▶ Text provided:

[Date Prev][Date Next][Thread Prev][Thread Next][Date Index][Thread Index]

[idn] nameprep



Paul Hoffman / IMC <phoffman@imc.org> wrote:

> need to finish nameprep, which at this point is finished other than it
> does not address the new characters added in Unicode 3.1.

Nameprep currently includes the following steps:

    KC-normalize
    map
    KC-normalize
    prohibit

KC-normalize is defined (by the relevant Unicode technical report) as
compatible-decomposition followed by canonical composition.  So the
steps are really:

    compatible-decompose
    canonical-compose
    map
    compatible-decompose
    canonical-compose
    prohibit

Do libraries that provide a KC-normalize function also provide the
separate decompose and compose functions?  If so, consider simplifying
the procedure to:

    compatible-decompose
    map
    canonical-compose
    prohibit

Nameprep defines the mapping step itself, so it could take care to
define it in such a way that it preserves the compatibly-decomposed
property (easy--just make sure the output of each mapping entry is
compatibly decomposed), which ensures that the final output is in
normalization form KC.  The mapping table would be smaller this way,
because it would be operating on a smaller repertoire.

AMC

▶ Task statement:
Use the message about nameprep to answer these:
1. Which version of Unicode added the new characters that nameprep does not address?
2. What is the last step in the list of steps nameprep currently includes?
3. Why would the mapping table be smaller under the simplified procedure?

▶ Extracted information:
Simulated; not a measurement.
{"formula": "Ag3IrF6", "space_group": "P2_1/c", "property": "orbital make-up of the electronic states", "method": {"name": "r²SCAN, with Löwdin's projections of the states", "program": "our DFT code", "known_error": "In our tests on 61 crystals, our DFT code and VASP agreed within 0.05 eV on a centre and 1 point on a share nine times in ten, but another choice of orbitals often changes a share by 10 to 60% of itself, and typically moves a centre by 0.1 eV, or by 0.3 for an early metal's d and 0.7 for a metal's p."}, "notes": ["Our DFT code projects the states on free atoms' orbitals, made orthogonal by Löwdin's method, and our own script averages over energy, so counts and shares are approximate.", "A shell's centre is the mean energy of the middle 80% of its filled states, over all its element's atoms, and its marks are the means around their 10% and 90% points. Its count includes its share of the bonds, so a formally empty shell has one too.", "What a shell has below the lowest energy that is counted, as in the 2s bands of N, O and F, is left out, so its count can be short.", "Energies are from the valence-band top, and states are counted down to −12 eV. A shell may have gaps between its marks, so its centre is a mean and needn't be a level. Weight in a distant band can pull a mark far out, and the centre too.", "The shares of the highest filled and the lowest empty state are means over any states that are degenerate with them. Those within 0.3 eV can differ, since a flatter band nearby can outweigh that state.", "These states are calculated without spin–orbit coupling, which would split Ir 5d, and could mix or swap the make-up of the band edges.", "The remaining notes are on the crystal's structure and ground state.", "The ground state's two gaps alone don't show whether spin–orbit coupling has inverted the bands.", "r²SCAN puts Cu's and Ag's filled d levels too high, so such a compound's gap is typically 1 to 2 eV too narrow, and can close.", "With spin–orbit coupling a gap in r²SCAN is usually too narrow, unless the bands are inverted, so it needn't be nearer the real one than the gap without."], "caution": "Some of these results are doubtful; see the notes after them.", "values": {"filled_shells": {"Ag 4d": {"electrons_per_atom": 9.9, "centre_eV": -2.03, "lower_mark_eV": -3.6, "upper_mark_eV": -1.5}, "Ir 5d": {"electrons_per_atom": 7.0, "centre_eV": -1.85, "lower_mark_eV": -7.0, "upper_mark_eV": -0.1}, "F 2p": {"electrons_per_atom": 5.6, "centre_eV": -5.44, "lower_mark_eV": -7.0, "upper_mark_eV": -3.0}}, "shares_within_0.3_eV_of_the_valence_band_top_percent": {"Ir 5d": 73, "F 2p": 20, "Ag 4d": 4, "the rest": 2}, "shares_within_0.3_eV_of_the_conduction_band_bottom_percent": {"F 2p": 4, "Ir 5d": 2, "Ag 4d": 2, "the rest": 93}, "shares_of_the_highest_filled_state_percent": {"Ir 5d": 67, "F 2p": 24, "Ag 4d": 8, "the rest": 1}, "shares_of_the_lowest_empty_state_percent": {"Ir 5d": 3, "Ag 4d": 2, "F 2p": 2, "the rest": 93}}, "structure": {"cell": {"a": 5.814, "b": 6.18, "c": 9.292, "beta": 121.28}, "sites": [["Ag", "2a", 0, 0, 0], ["Ag", "4e", 0.2051, 0.0749, 0.7459], ["Ir", "2d", 0.5, 0, 0.5], ["F", "4e", 0.165, 0.1617, 0.4493], ["F", "4e", 0.2568, 0.7389, 0.4172], ["F", "4e", 0.4104, 0.062, 0.2634]], "relaxed_in": "r²SCAN", "starting_structure": "a calculated one from the Alexandria database"}, "ground_state": {"method": "r²SCAN", "program": "our DFT code", "energy_above_hull_meV_per_atom": 13, "magnetic_order": "none"}, "notes_on_the_results": {"notes": ["The rest of the states lies in shells that aren't named, such as most elements' outer s, or in no orbital, as between the atoms. At the conduction-band bottom it is so large that the named shells are a poor description. Most metals' empty p shells aren't projected on, so their neighbours' counts and shares take in part of that weight."]}, "run_times": {"this_property": ["Our DFT code, r²SCAN single point with density of states (20 atoms, 100 k-points, 630-point k-mesh for the density of states): 82 s on 16 vCPUs (Intel Xeon)."]}}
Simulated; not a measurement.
{"formula": "La2ZnS4", "space_group": "Pnma", "property": "relaxed structure and formation energy", "method": {"name": "r²SCAN+rVV10", "program": "dft"}, "notes": ["A learned potential took the relaxation's first steps, and DFT finished it. No distortion of lower symmetry was looked for, except any that an order of spins or orbitals brings, so the crystal may be unstable against one.", "The hull is built from a list of measured and predicted phases of these elements, in the same method. Most of those were relaxed by a learned potential and then loosely by DFT, which in a few left the potential's cell as it was.", "A label such as La1 counts that element's sites, in the structure's order.", "Our list of phases has no other structure of this formula, so none was compared.", "The gap in r²SCAN+rVV10 is typically 20 to 30% too narrow, by our tests."], "values": {"formation_energy_eV_per_atom": -1.997, "energy_above_hull_meV_per_atom": 95, "cohesive_energy_eV_per_atom": 5.2, "band_gap_eV": 3.01, "gap_is_direct": false, "least_direct_gap_eV": 3.02, "density_g_per_cm3": 4.11, "volume_Å3_per_atom": 27.21, "magnetic_order": "none", "dimensions_of_bonding": 3, "is_polar": false, "nearest_neighbours_Å": {"Zn–S": 2.29, "La–S": 2.85}, "neighbours": {"La1": "6 S (2 at 2.85 and 4 at 2.89 Å) [LaS₆ octahedron, angles 82 to 98°]", "La2": "6 S (1 at 2.85 and 5 at 2.91 Å) [LaS₆ octahedron, angles 80 to 108°]", "Zn": "4 S (1 at 2.29, 2 at 2.36 and 1 at 2.38 Å) [ZnS₄ tetrahedron, angles 104 to 116°]", "S1": "1 Zn at 2.38 Å and 3 La at 2.85 Å", "S2": "1 Zn at 2.29 Å and 3 La (2 at 2.89 and 1 at 2.91 Å)", "S3": "1 Zn at 2.36 Å and 3 La (1 at 2.89 and 2 at 2.91 Å)"}, "shortest_distances_of_other_pairs_Å": {"La–Zn": 3.61}, "lowest_mixture_of_other_formulas": [{"formula": "La2S3", "space_group": "Pnma", "share_of_atoms": 0.714, "formation_energy_eV_per_atom": -2.538, "structure_is_from": "the Materials Project"}, {"formula": "ZnS", "space_group": "F-43m", "share_of_atoms": 0.286, "formation_energy_eV_per_atom": -0.973, "structure_is_from": "the Materials Project"}], "energy_above_that_mixture_meV_per_atom": 95}, "structure": {"cell": {"a": 14.112, "b": 8.438, "c": 6.4}, "sites": [["La", "4a", 0, 0, 0], ["La", "4c", 0.229, 0.25, 0.4829], ["Zn", "4c", 0.4051, 0.25, 0.9066], ["S", "4c", 0.0616, 0.25, 0.7329], ["S", "4c", 0.4101, 0.25, 0.2645], ["S", "8d", 0.1693, 0.5291, 0.2515]], "relaxed_in": "r²SCAN+rVV10", "before_relaxation": {"source": "a guess, made by putting other elements into another crystal's structure, and relaxing or resizing it with learned potentials", "space_group": "Pnma", "cell": {"a": 14.221, "b": 8.467, "c": 6.44}, "sites": [["La", "4a", 0, 0, 0], ["La", "4c", 0.2281, 0.25, 0.4866], ["Zn", "4c", 0.405, 0.25, 0.9089], ["S", "4c", 0.0607, 0.25, 0.7323], ["S", "4c", 0.4088, 0.25, 0.2676], ["S", "8d", 0.1687, 0.5287, 0.2524]]}}, "notes_on_the_results": {"notes": ["Through its 6 S, La1 shares edges with 4 La and 2 Zn, and corners with 4 La (La–S–La 117 to 126°) and 2 Zn. Through its 6 S, La2 shares edges with 2 La and 1 Zn, and corners with 8 La (La–S–La 117 to 133°) and 4 Zn. Through its 4 S, Zn shares edges with 3 La, and corners with 6 La.", "The formation energy is relative to double hcp La, hcp Zn and orthorhombic S₈.", "The relaxed crystal is itself among the listed phases, one built by analogy with a form of Y₂ZnS₄.", "No moments survive from a start with parallel spins.", "The band gap is indirect, from Γ to a point near k = (0, 0, 0.46). The least direct gap lies at Γ. Here k is in the reciprocal axes of the conventional cell."], "on_the_method": {"known_error": "On compounds with a large volume per atom in our tests, it missed measured formation enthalpies by 0.06 eV per atom and volumes by 1.7% on average. Its competing phases and elements may have used any of our builds. Put on one zero, their energies agreed within 0.13 meV per atom in nine of ten, but about one magnetic run in fifty ended in another state."}}, "run_times": {"relaxation_and_ground_state": ["The learned potential PET-MAD, first guess at the structure, which DFT may not use (28 atoms): 16 s on 4 vCPUs (AMD EPYC).", "r²SCAN+rVV10 single point, 2 runs (28 atoms): 13 s (12 k-points, spin-polarised) and 14 s (48 k-points) on 16 vCPUs (AMD EPYC).", "r²SCAN+rVV10 relaxation (28 atoms, 12 k-points, 5 steps): 15 s on 16 vCPUs (AMD EPYC).", "r²SCAN+rVV10 single point with band energies, 3 runs (28 atoms, 18 k-points): from 13 s (bands at 12 k-points) to 42 s (bands at 80 k-points) on 16 vCPUs (AMD EPYC), summing to 78 s.", "Together these used 33 vCPU-minutes."]}}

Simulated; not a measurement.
{"subject": "Segregation of Ti in place of Ru to the Σ3 (111)[1-10] symmetric tilt boundary of RuAl (CsCl type)", "series": ["Guests in place of Ru at the Σ3 (111)[1-10] symmetric tilt boundary of RuAl (CsCl type), in which the guest changes", "Ti in place of Ru at the grain boundaries of RuAl (CsCl type), in which the boundary changes"], "method": "Plane-wave PAW r²SCAN, at a cutoff of 450 eV, with no spin–orbit coupling, zero-point energy or entropy. The periodic cell has 112 sites and one guest for every 0.62 nm² of the boundary, 8.4 Å from its images. Its size is fixed, and its second boundary, whose atoms are held, is 12.5 Å away. The learned potential PET-MAD proposed forms at the boundary from 24 starts. r²SCAN relaxed 2 of those forms, mostly the likeliest to be lowest. The perfect crystal, in a cell of 128 sites, was searched likewise. Throughout, the perfect crystal included, the guest replaces one Ru atom. It may prefer another sort of site, which isn't compared here. A guest beside a vacancy wasn't tried, and a large one may lie lower there. Relaxations ran to 0.015 eV/Å, looser than the program's default, on 6 k-points with a Gaussian smearing of 0.25 eV. Each energy is a single point on 39 k-points, at a smearing of 0.15 eV, with a search for lower electronic states, extrapolated to no smearing. In those the program solves a few k-points and interpolates to the rest, which isn't its default, and the search's trials take a coarser mesh. The other cells' meshes are about as dense. The other methods are such single points on r²SCAN's lowest structures, scaled to their own volume of RuAl: PBEsol (360 eV, lengths × 0.9975) and RPBE (360 eV, lengths × 1.0131). Neighbours are an element's atoms up to 1.25 times as far as its nearest. A segregation energy is a form's energy less that of the guest's lowest form in the perfect crystal, so a negative one means that the boundary binds it. Whether the guest would dissolve or precipitate isn't tested.", "known_errors": "In our tests on 6 cases in conducting compounds, twice the area moved the lowest segregation energy by 0.03 eV on average (3% of the mean size, and at most 0.05 eV), and the change in the work of separation by 0.02 eV on average (2% of the mean size, and at most 0.03 eV). Harder searches on other potentials found a form over 0.05 eV lower, in the bulk or at the boundary, in 1 of 20 random cases, and on the faces in 1 of 20. The wider cells were of NiAl, RuAl and TiN, the searches were in those, ZrN and TaN, and neither had a silicide or an antisite.", "lab_check": "Too few measurements could be compared to pass or fail our segregation energies in conducting compounds. Against the only one, a loosely measured free energy in NiAl, r²SCAN bound the guest too strongly, by 438% of the measured size.", "clean_boundary": {"method": "r²SCAN", "crystal": "CsCl type", "sigma": 3, "disorientation_deg": 60.0, "energy_J_m2": 1.557, "excess_volume_A": 0.43, "work_of_separation_J_m2": 4.41, "roomiest_hole_radius_A": 2.08, "roomiest_hole_radius_in_the_bulk_A": 1.67, "repeat_in_coincidence_cells": 1, "found_by": "A search of 1,140 trials on interatomic potentials, ranked by the learned PET-MAD, varied the grains' slide, the boundary's number of atoms and its repeat, at the crystal's composition. r²SCAN relaxed the lowest candidates, and this is the lowest of those that ended soundly, or the simplest that ties with it."}, "in_the_perfect_crystal": [{"form": "in place of Ru", "r²SCAN": {"site_without_the_guest": {"neighbours": "8 Al at a mean 2.58 Å and 6 Ru at a mean 2.98 Å", "Voronoi_volume_A3": 13.3}, "guest_to_neighbours_A": {"Al": [2.74, 2.74, 2.74, 2.74, 2.74, 2.74, 2.74, 2.74], "Ru": [2.85, 2.85, 2.85, 2.85, 2.86, 2.86]}, "guest_Voronoi_volume_A3": 14.4, "largest_move_of_the_host_A": 0.15, "guest_Bader_charge_e": 1.24, "guest_Hirshfeld_moment_muB": 0.0}, "PBEsol": {"guest_Hirshfeld_moment_muB": 0.0}, "RPBE": {"guest_Hirshfeld_moment_muB": 0.0}}], "at_the_boundary": [{"form": "in place of Ru, 1.2 Å from the plane", "such_places_per_nm2": 12.98, "r²SCAN": {"site_without_the_guest": {"neighbours": "4 Ru at a mean 2.70 Å and 7 Al at a mean 2.63 Å", "Voronoi_volume_A3": 13.6}, "guest_to_neighbours_A": {"Ru": [2.26, 2.67, 2.67, 2.67], "Al": [2.64, 2.71, 2.71, 2.71, 2.8, 2.8, 2.8]}, "guest_Voronoi_volume_A3": 14.1, "largest_move_of_the_host_A": 0.16, "guest_Bader_charge_e": 1.18, "guest_Hirshfeld_moment_muB": 0.0, "segregation_energy_eV": -0.67}, "PBEsol": {"guest_Hirshfeld_moment_muB": 0.0}, "RPBE": {"guest_Hirshfeld_moment_muB": 0.0}}, {"form": "in place of Ru, 2.6 Å from the plane", "such_places_per_nm2": 12.98, "r²SCAN": {"site_without_the_guest": {"neighbours": "8 Al at a mean 2.62 Å and 6 Ru at a mean 2.96 Å", "Voronoi_volume_A3": 13.5}, "guest_to_neighbours_A": {"Ru": [2.65, 2.65, 2.65, 3.06, 3.06, 3.06], "Al": [2.66, 2.66, 2.66, 2.73, 2.83, 2.83, 2.83, 2.93]}, "guest_Voronoi_volume_A3": 14.4, "largest_move_of_the_host_A": 0.21, "guest_Bader_charge_e": 1.26, "guest_Hirshfeld_moment_muB": 0.0, "segregation_energy_eV": -0.39}}], "lowest_form": {"segregation_energy_eV": {"r²SCAN": -0.67, "PBEsol": -0.74, "RPBE": -0.66}, "agreement": "The methods agree on the sign. In r²SCAN, PBEsol and RPBE the boundary binds the guest. They span 0.08 eV, or 11% of the largest."}, "cohesion": {"method": "The cell is parted at the weakest cut that was found for the clean boundary (others may be as weak) by 13 Å of vacuum, with a dipole correction, and relaxed. The change in the work of separation is the guest's energy on the faces less that in its lowest form at the boundary (Rice and Wang's measure), so a positive one strengthens it and a negative one embrittles it. This is ideal brittle parting, with no plasticity, and it matters only as far as the guest gathers there. r²SCAN relaxed 3 of the potential's forms on the faces.", "lab_check": "Too few measurements could be compared to pass or fail our changes to cohesion in conducting compounds. r²SCAN had the right sign for 0 of 2 guests that mechanical tests find to strengthen NiAl's boundaries, or for 2 of 2 with the guest left where the cut finds it. No other compound was checked.", "doubts": ["Some of these results are doubtful; see the notes after them."], "with_the_guest_in_its_lowest_form_on_or_just_under_either_face": {"form": "0.8 Å beyond the outermost plane of a face that ends in Ru, with one Ru site left empty on the other face", "r²SCAN": {"site_without_the_guest": {"neighbours": "7 Al at a mean 2.57 Å and 3 Ru at a mean 3.02 Å"}, "guest_to_neighbours_A": {"Ru": [2.41, 2.51, 2.51, 2.51], "Al": [2.81, 2.81, 2.82]}, "largest_move_of_the_host_A": 0.62, "guest_Bader_charge_e": 1.2, "guest_Hirshfeld_moment_muB": 0.22, "change_in_work_function_eV": -0.18, "segregation_energy_eV": -2.31}, "PBEsol": {"guest_Hirshfeld_moment_muB": 0.01}, "RPBE": {"guest_Hirshfeld_moment_muB": 0.03}, "change_in_work_of_separation_eV_per_guest": {"r²SCAN": -1.63, "PBEsol": -2.17, "RPBE": -1.74}, "at_this_coverage": {"r²SCAN": {"J_m2": -0.42, "percent_of_the_clean_work": -9.6}}, "agreement": "The methods agree on the sign. In r²SCAN, PBEsol and RPBE it lowers the work of separation of the boundary. They span 0.54 eV, or 25% of the largest."}, "with_the_guest_left_where_that_cut_finds_it": "the same form", "notes_on_the_results": {"doubts": ["In r²SCAN, PBEsol and RPBE, on the faces, the cell without the guest is magnetic, and the guest can change its moments.", "In r²SCAN the parted cell without a guest has another form that is 0.20 J/m² lower, or 5% of the clean work of separation. So its faces are metastable, and the value of a guest that disturbs them is unsure by up to about 0.8 eV."]}}, "structure": {"about": "The lowest form at the boundary, relaxed in r²SCAN, in Å, from the guest outwards. The boundary is normal to z.", "cell": [[8.437, 0.0, 0.0], [4.219, 7.307, 0.0], [0.0, 0.0, 24.968]], "atoms": "Ti 0.00 0.00 0.00; Ru 0.00 0.00 2.26; Al 0.00 0.00 -2.64; Ru 2.00 -1.16 -1.33; Ru -2.01 -1.16 -1.33; Ru 0.00 2.32 -1.33; Al 0.00 -2.57 -0.84; Al 2.23 1.29 -0.84; Al -2.23 1.29 -0.84; Al 2.16 -1.25 1.26; Al -2.16 -1.25 1.26; Al 0.00 2.50 1.26; Al 2.08 1.20 3.11; Al -2.08 1.20 3.12; Al 0.00 -2.40 3.12; Ru 0.00 -2.43 -3.33; Ru 2.10 1.21 -3.33; Ru -2.10 1.21 -3.33; Ru -2.13 -3.64 0.04; Ru -4.22 -0.03 0.04; Ru 2.13 -1.23 3.82; Ru 0.00 2.46 3.82; Ru -2.13 -1.23 3.82; Ru 4.22 0.03 2.36; Ru 2.13 3.64 2.36; Al 0.00 2.43 -4.20; Al 2.10 -1.21 -4.20; Al -2.10 -1.21 -4.20; Al 0.00 0.00 4.87; Al -4.22 -2.44 -0.76; Al 2.11 -3.65 -2.57; Al 4.22 0.00 -2.57; Al 2.11 3.65 -2.57; Al 4.22 2.44 1.09; Ru 0.00 0.00 -5.10; Ru 4.22 2.44 -1.57; Al -4.22 -2.43 3.16; Ru -4.22 -2.43 -3.29; Ru 4.22 2.44 3.74; Ru 2.10 1.22 5.66; Ru 0.00 -2.43 5.66; Ru -2.10 1.22 5.66; Al 2.12 1.22 -5.96; Al -2.12 1.22 -5.96; Al 0.00 -2.44 -5.96; Al 4.22 2.44 -4.22; Al 4.22 0.00 4.94; Al 2.11 -3.65 4.94; Al -2.11 -3.65 4.94; Ru -2.12 -3.65 -5.07; Ru -4.22 -0.01 -5.07; Al 2.11 -1.22 6.54; Al -2.11 -1.22 6.54; Al 0.00 2.43 6.54; Ru 0.00 2.43 -6.83; Ru 2.11 -1.22 -6.83; Ru -2.11 -1.22 -6.83; Ru -6.31 -3.64 0.04; Ru 0.00 0.00 7.40; Ru -4.22 -2.43 5.70; Al 0.00 0.00 -7.57; Ru 6.30 3.64 2.36; Al -4.22 -2.44 -5.96; Al 4.22 2.44 6.52; Ru 4.22 2.43 -6.83; Ru 4.22 0.00 7.42; Ru 2.11 3.65 7.42; Al 2.11 1.22 8.29; Al -2.11 1.22 8.29; Al 0.00 -2.43 8.29; Al -2.11 3.65 -7.56; Al 2.11 3.65 -7.56; Al -4.22 0.00 -7.56; Ru -6.32 -3.65 -5.07; Ru 2.11 1.22 -8.70; Ru -2.11 1.22 -8.70; Ru 0.00 -2.44 -8.70; Ru 0.00 2.43 9.16; Ru 2.11 -1.22 9.16; Ru -2.11 -1.22 9.16; Al -4.22 -2.44 8.31; Al 2.11 -1.22 -9.36; Al -2.11 -1.22 -9.36; Al 0.00 2.44 -9.36; Al 0.00 0.00 9.90; Ru -4.22 -2.44 -8.71; Ru 0.00 0.00 -10.15; Ru 4.22 2.43 9.16; Ru 6.32 3.65 7.42; Al 4.22 2.44 -9.36; Al 2.11 3.65 9.91; Al 4.22 0.00 9.91; Ru 4.22 0.00 -10.15; Ru 2.11 3.65 -10.15; Ru -2.11 1.22 11.04; Ru 2.11 1.22 11.04; Ru 0.00 -2.44 11.04; Al 2.11 1.22 -11.31; Al 0.00 -2.44 -11.31; Al -2.11 1.22 -11.31; Al 2.11 -1.22 11.70; Al -2.11 -1.22 11.70; Al 0.00 2.44 11.70; Ru -4.22 -2.44 11.04; Al 6.33 3.65 9.91; Al -4.22 -2.44 -11.31; Ru 0.00 0.00 -12.47; Ru 6.33 3.65 -10.15; Al 4.22 2.44 11.70; Ru 4.22 0.00 -12.47; Ru 2.11 3.65 -12.47; Ru 6.33 3.65 -12.47"}, "run_times": ["relaxations with the learned potential PET-MAD, which propose the guest's sites, 3 runs (112 to 128 atoms): 54 to 107 s each on 16 vCPUs (AMD EPYC).", "r²SCAN relaxation, 11 runs (112 to 128 atoms): 88 to 4,535 s each on 8 vCPUs (AMD EPYC, Intel Xeon).", "r²SCAN single point, with a search for lower electronic states, in the DFT code, 2 runs (112 to 128 atoms): 162 to 1,093 s each on 16 vCPUs (AMD EPYC, AMD EPYC 9R45).", "r²SCAN single point, with a search for lower electronic states, in the DFT code, 2 runs (112 to 128 atoms): 34 to 79 s each on one H200.", "PBEsol stresses of the perfect crystal, for its lattice, in the DFT code (2 atoms): 5 s on 16 vCPUs (AMD EPYC).", "PBEsol single point, with a search for lower electronic states, in the DFT code, 3 runs (112 to 128 atoms): 17 to 33 s each on one H200.", "RPBE stresses of the perfect crystal, for its lattice, in the DFT code (2 atoms): 5 s on 16 vCPUs (AMD EPYC).", "RPBE single point, with a search for lower electronic states, in the DFT code, 2 runs (112 to 128 atoms): 26 to 56 s each on one H200.", "RPBE single point, with a search for lower electronic states, in the DFT code (128 atoms): 21 s on one H100.", "r²SCAN single point, with a search for lower electronic states, in the DFT code, 3 runs (112 atoms): 586 to 1,002 s each on 8 vCPUs (AMD EPYC, Intel Xeon).", "PBEsol single point, with a search for lower electronic states, in the DFT code, 2 runs (112 atoms): 312 to 1,182 s each on 8 vCPUs (AMD EPYC, Intel Xeon).", "RPBE single point, with a search for lower electronic states, in the DFT code, 2 runs (112 atoms): 357 to 506 s each on 8 vCPUs (AMD EPYC, Intel Xeon).", "PBEsol single point, with a search for lower electronic states, in the DFT code (112 atoms): 988 s on 16 vCPUs (Intel Xeon).", "RPBE single point, with a search for lower electronic states, in the DFT code (112 atoms): 1,827 s on 16 vCPUs (Intel Xeon)."]}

▶ Exercise response:
1. Unicode 3.1.
2. The last step is "prohibit".
3. Because it would be operating on a smaller repertoire.